Please contact me if you know about relevant software that isn’t listed here (email: jung-lukas@gmx.net).

  • For good reason, statcheck by Sacha Epskamp and Michèle Nuijten is the best-known error detection software. It reconstructs p-values and tests them for consistency with their respective statistic, such as t or F. Even better, it operates on PDF files automatically, enabling users to scan massive amounts of published articles. Steve Haroz built a simple edition of the statcheck web app.

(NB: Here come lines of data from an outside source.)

First-principles data

[r²SCAN] Mn3Si2Se6 (0001) surface [P-31c] (remark: may be polar): E_surf = 0.61 J/m²
[r²SCAN] perovskite Ti3AlC: bulk modulus B0 = 162 GPa [experimental value: bulk modulus = 140.4 GPa (powder)]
DFT-PBEsol run on Ca2SmIr (space group No. 63) finished: net magnetization = 1.50 Bohr magnetons per atom
DFT-PBEsol run on MnSe (space group No. 194), 90° spin-spiral state finished: net magnetization = 0.00 Bohr magnetons per atom
DFT (LDA) run on MnFeGe (space group No. 194), under an applied pressure of 3 GPa finished: net magnetization = 0.88 Bohr magnetons per atom
r²SCAN-L run on CrPd6Au2 (space group C2/m) finished: net magnetization = 0.39 Bohr magnetons per atom
DFT-PBEsol run on Co5Al (space group No. 189), under biaxial strain of -1% in the (0001) plane finished: net magnetization = 1.09 Bohr magnetons per atom
HISS run on Cr2O3 (space group No. 71), magnetic ordering: UUD finished: net magnetization = 0.40 Bohr magnetons per atom
DFT (LDA) run on CrPt6Pb (space group No. 123) finished: net magnetization = 0.34 Bohr magnetons per atom
DFT-HSE06 run on NiC2N2SeS (space group No. 8), magnetic ordering: UUD finished: net magnetization = 0.10 Bohr magnetons per atom
DFT-HSE06 run on MnFe4Al3 (space group P4/mmm) (remark: doubtful: it relaxed to a cell whose proportions differ from the given one's by over 8%) finished: net magnetization = 1.85 Bohr magnetons per atom
WC run on PrRhNiPbSb (space group No. 129) finished: net magnetization = 0.44 Bohr magnetons per atom
DFT-PBEsol run on Hf2CoPd9 (space group No. 123) finished: net magnetization = 0.24 Bohr magnetons per atom
TM run on 2H delafossite CuCrO2 finished: net magnetization = 0.75 Bohr magnetons per atom
DFT-r2SCAN run on CuZrF6 (space group No. 2) finished: net magnetization = 0.12 Bohr magnetons per atom
DFT-r2SCAN run on Ba2FeO5 (space group No. 107), magnetic ordering: UUD (remark: doubtful: the cells may be in different spin or electronic states, so their differences needn't come from the stated change) finished: net magnetization = 0.08 Bohr magnetons per atom
DFT-r2SCAN run on Fe2InSi (space group No. 123) (remark: doubtful: it relaxed to a cell whose proportions differ from the given one's by over 8%) finished: net magnetization = 0.94 Bohr magnetons per atom
DFT (LDA) run on Ni2Cu4Al (space group R3m) finished: net magnetization = 0.04 Bohr magnetons per atom
PBEsol+SOC run on ordered EuMg0.5Zn0.5Al3 (space group No. 21) finished: net magnetization = 1.38 Bohr magnetons per atom
DFT-PBEsol run on NiTiO3 (space group R32), -3% biaxial strain in the (0001) plane (remark: not the ground state) finished: net magnetization = 0.40 Bohr magnetons per atom; vs expt.: unstrained NiTiO3 (R-3): saturation moment per atom = 0.446 μB (in a saturating field, 1.5 K, pulsed-field magnetisation)
revTPSS run on TiCo4Cu (space group F-43m), on the lattice of TiCo4Pt (remark: doubtful) finished: net magnetization = 0.81 Bohr magnetons per atom
DFT-r2SCAN run on HfCuF6 (space group R-3) finished: net magnetization = 0.12 Bohr magnetons per atom
DFT-PBEsol run on CrPd8 (space group No. 139), AFM, alternating (101) planes finished: net magnetization = 0.00 Bohr magnetons per atom
optPBE-vdW run on Co2PdPtFe8 (space group No. 12) finished: net magnetization = 2.04 Bohr magnetons per atom
PBEsol+U run on BaCuNiF6 (space group No. 5) finished: net magnetization = 0.22 Bohr magnetons per atom
DFT-r2SCAN run on SrCaIrGaO6 (space group No. 8) finished: net magnetization = 0.20 Bohr magnetons per atom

Calculated properties

Nb2CN (Pm), P substituting for C (site 1 of 3), 1 in 6 | LAK (remark: doubtful: it includes the strain energy of another functional's geometry) | energy of substitution 1.36 eV
GaPO4 (gallium(III) phosphate) (I-4, tetragonal), vanadium substitutional on P, 1/5 substitution | DFT-PBE | energy of substitution -0.05 eV
ordered PtGe0.25Si0.75 (Pm, monoclinic), Sb substitutional on Si (SbSi) (site 2 of 3), 1/12 substitution | DFT-PBE (remark: doubtful: it includes the strain energy of another functional's geometry) | energy of substitution 1.42 eV
HfPtSi (Pnma), Co substituting for Pt, 1 in 8 | DFT-PBE | energy of substitution 0.79 eV
NaHF2 (sodium acid fluoride) (R-3m, rhombohedral), Li substitutional on Na (LiNa), 1/8 substitution | DFT-PBEsol | energy of substitution -0.15 eV
SnZnTe2 (R3m), Cu substituting for Zn, 1 in 7 | MACE-MPA-0+D3(BJ) (machine-learned potential) | energy of substitution 0.77 eV
GeSc2Te4 (I-4m2, tetragonal), Ga substitutional on Ge (GaGe), 1/5 substitution | DFT-PBEsol | energy of substitution -0.09 eV
Ti3Ta3Al2C4 (P3m1, trigonal), Nb substitutional on Ti (NbTi) (site 3 of 3), 1/12 substitution | DFT (r2SCAN) | energy of substitution 0.53 eV
Pb7S5Te2 (P-1), Sb substituting for Pb (next to 5 S and 1 Te), 1 in 14 | DFT-PBEsol | energy of substitution 1.13 eV
Co3Ni2Si10 (P-1), Fe substituting for Ni, 1 in 4 | DFT (LDA) | energy of substitution 0.23 eV
kyanite (Al2SiO5), Ge substitutional on Al (GeAl) (site 3 of 4), 1/8 substitution | PBEsol+D3 (remark: doubtful: it includes the strain energy of another functional's geometry) | energy of substitution 6.16 eV
In4PN3 (P-43m, cubic), Ge substitutional on P (GeP), 1/4 substitution | DFT (r2SCAN) | energy of substitution 2.47 eV
tetragonal lead(II) titanate, Bi substitutional on Ti (BiTi), 1/6 substitution | DFT-PBE | energy of substitution 7.28 eV
ordered Ba0.5Sr0.5 (Pm-3m, cubic), Eu substitutional on Ba (EuBa), 1/16 substitution | DFT-PBE | energy of substitution 0.12 eV
cinnabar (HgS) (P3221), As substituting for S, 1 in 12 | SCAN (remark: doubtful: it includes the strain energy of another functional's geometry) | energy of substitution 1.24 eV
ordered GaAs0.5Sb0.5 (R3m, rhombohedral), Te substitutional on Sb (TeSb) (site 2 of 2), 1/8 substitution | r²SCAN+SOC (remark: doubtful: it includes the strain energy of another functional's geometry) | energy of substitution 0.40 eV
Zn6SSe5 (P3m1), P substituting for S, 1 in 4 | DFT (r2SCAN) | energy of substitution 2.44 eV
hexagonal zinc monosulfide, Br substitutional on S (BrS), 1/18 substitution | SevenNet-l3i5 (machine-learned potential) | energy of substitution 0.34 eV
MgZnW2O8 (P2, monoclinic), Mo substitutional on W (MoW) (site 2 of 2), 1/4 substitution | DFT-PBEsol (remark: doubtful) | energy of substitution 0.72 eV
rock-salt tantalum(IV) carbide, Cl substitutional on C (ClC), 1/16 substitution | WC (remark: doubtful: it includes the strain energy of another functional's geometry) | energy of substitution 2.79 eV
ordered MoS1.25Se0.75 (P3m1, trigonal), Bi substitutional on S (BiS) (site 5 of 5), 1/15 substitution | revPBE (remark: doubtful: it includes the strain energy of another functional's geometry) | energy of substitution 2.15 eV
ordered Mg0.5Zn0.5O (Pmn21, orthorhombic), Fe substitutional on Zn (FeZn), +1% biaxial strain in the (001) plane ({100} in the parent tetragonal cell), 1/8 doping | DFT-PBEsol | energy of substitution 1.49 eV
Mg2CdPAs (P3m1, trigonal), Al substitutional on Cd (AlCd), 1/6 substitution | RPBE (remark: doubtful: it includes the strain energy of another functional's geometry) | energy of substitution -0.14 eV
Zn3S2Se (Cm, monoclinic), P substitutional on Se (PSe) (site 2 of 2), 1/6 substitution | DFT (r2SCAN) (remark: doubtful: it includes the strain energy of another functional's geometry) | energy of substitution 2.14 eV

  • James Heathers’ SPRITE algorithm reconstructs possible distributions of raw data from summary statistics. James also wrote a light introduction to SPRITE. For R users, it was implemented in rsprite2 by Lukas Wallrich, building up on code by Nick Brown. Jordan Anaya developed a Python-based SPRITE app.

  • The R package validate by Mark P.J. van der Loo provides numerous tools for data checking.

  • The delta-F test for linearity, a.k.a. the “Förster test”, was implemented in Dale J. Barr’s R package forsterUVA.

  • Several R packages leverage the Benford distribution of naturally occurring numbers to assess whether reported numbers are, in fact, natural. These packages include:

    • benford.analysis by Carlos Cinelli contains various sophisticated tools for inspecting data using the Benford distribution.

    • jfa by Koen Derks offers a full statistical auditing suite (including Benford analysis).

  • Emerging from the Pruitt investigations, there is now R software for analyzing sequences:

    • The package twopointzerothree (by an anonymous developer) checks data for sequences of perfectly correlated numbers. These numbers are either duplicates of each other or they are duplicates offset by some constant amount; hence the name.

    • Similarly, the sequenceSniffer app by Anne Rutten detects repetitions in sequences.